Following in the footsteps of Ireland, Portugal said it would end its international bailout this month without a back-up loan. Barely two years ago, Lisbon had been seen as at risk of defaulting on its debts.
Rather than worrying about the lack of a future safety net, market participants saw Portugal's move as further confirmation of an easing of the wider euro zone debt crisis.
Portuguese 10-year yields were last 3 basis points lower on the day at 3.61 percent, having hit a new eight-year low of 3.597 percent earlier, according to Reuters data.
"It's a normal step," said KBC strategist Piet Lammens of Lisbon's move. "Sentiment in the market is very strong so it will not unsettle the market."
Other yields in the euro zone's weaker states were also 1-3 basis points lower.
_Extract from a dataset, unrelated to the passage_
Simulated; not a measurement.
{"formula": "Ba3CrN4", "space_group": "Pbca", "property": "effective masses", "method": {"name": "r²SCAN without spin–orbit coupling or phonons, as the bare bands' conductivity masses, averaged over each edge's carriers at 300 K", "program": "The DFT code and BoltzTraP2 26.3.1"}, "notes": ["A carrier's mass is the harmonic mean over directions.", "The distance to the next band is the least at one k-point, among the states within 0.1 eV of the edge.", "The remaining notes are on the crystal's structure and ground state.", "The gap in r²SCAN is typically 20 to 30% too narrow, by our tests."], "caution": "Some of these results are doubtful; see the notes after them.", "structure": {"cell": {"a": 10.211, "b": 11.785, "c": 10.571}, "sites": [["Ba", "8c", 0.0321, 0.1065, 0.128], ["Ba", "8c", 0.1217, 0.6446, 0.0283], ["Ba", "8c", 0.1983, 0.1182, 0.7265], ["Cr", "8c", 0.2007, 0.113, 0.405], ["N", "8c", 0.0812, 0.0182, 0.3517], ["N", "8c", 0.1279, 0.2179, 0.4942], ["N", "8c", 0.1919, 0.5398, 0.5036], ["N", "8c", 0.2132, 0.6702, 0.2773]], "relaxed_in": "r²SCAN", "starting_structure": "a guess, made by putting other elements into another crystal's structure, and relaxing or resizing it with learned potentials"}, "values": {"electron_mass_mₑ": 1.1, "electron_masses_by_direction_mₑ": {"along a": 0.77, "along c": 0.91, "along b": 3.8}, "electron_density_of_states_mass_mₑ": 1.5, "effective_density_of_conduction_states_at_300_K_per_cm3": 4.6e+19, "conduction_bottom_at": "Γ", "distance_to_the_next_conduction_band_eV": 0.0, "hole_mass_mₑ": 11, "hole_masses_by_direction_mₑ": {"along b": 7.3, "along c": 12, "along a": 21}, "hole_density_of_states_mass_mₑ": 13, "effective_density_of_valence_states_at_300_K_per_cm3": 1.1e+21, "valence_top_at": "Γ", "distance_to_the_next_valence_band_eV": 0.0}, "ground_state": {"method": "r²SCAN", "program": "dft", "energy_above_hull_meV_per_atom": 0, "magnetic_order": "none"}, "notes_on_the_results": {"notes": ["The remaining notes are on the crystal's structure and ground state.", "Learned potentials relaxed some other structures of this formula and put them higher, and DFT didn't calculate them, so one may still be lower."], "on_the_method": {"known_error": "We have no test on bands as narrow as its holes', whose masses depend strongly on the functional, and whose real carriers often hop as small polarons."}}, "run_times": {"this_property": ["r²SCAN single point with band energies, 7 runs (64 atoms, 8 k-points): from 11 s (bands at 2 k-points) to 16 min (bands at 320 k-points) on 16 vCPUs (Intel Xeon), summing to 38 min.", "BoltzTraP2, band interpolation and Boltzmann transport (64 atoms, 24 bands, 357 irreducible k-points): 9 s on 4 vCPUs (AMD EPYC).", "Together these used 10 vCPU-hours."]}}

In Spain, 10-year yields matched their record lows at 2.97 percent, with Italian yields also matching their lows at 3.029 percent.
The trend of falling yields remains supported by expectations that the European Central Bank may ease monetary policy further as inflation remains below expectations and more than one percentage point below target.
ECB ACTION?
No rate cut is seen at the ECB's meeting on Thursday and any move to print money by buying assets is likely to be some way off. However, recent stress in money markets has rekindled some expectations of another liquidity injection.
This could come in the form of suspending the weekly ECB deposit tenders aimed at draining from the market an amount equal to the outstanding volume of government bonds purchased by the central bank via its Security Market Programme (SMP) at the height of the crisis.
The so-called "sterilisation" operations were introduced to quell any concerns that the SMP was directly financing state budgets, something the ECB is not allowed to do. Suspending them would release 167.5 billion euros in the market.
Speculation that the ECB might consider such a move picked up at the end of last month when a spike in overnight bank-to-bank Eonia lending rates above the 0.25 percent refinancing rate led to the ECB failing to drain the full intended amount.
The failure, coupled with an increased take-up from banks at the ECB's weekly offerings of unlimited loans, was the equivalent of a liquidity injection, which eased tensions in the money market and Eonia has fallen back to 0.126 percent.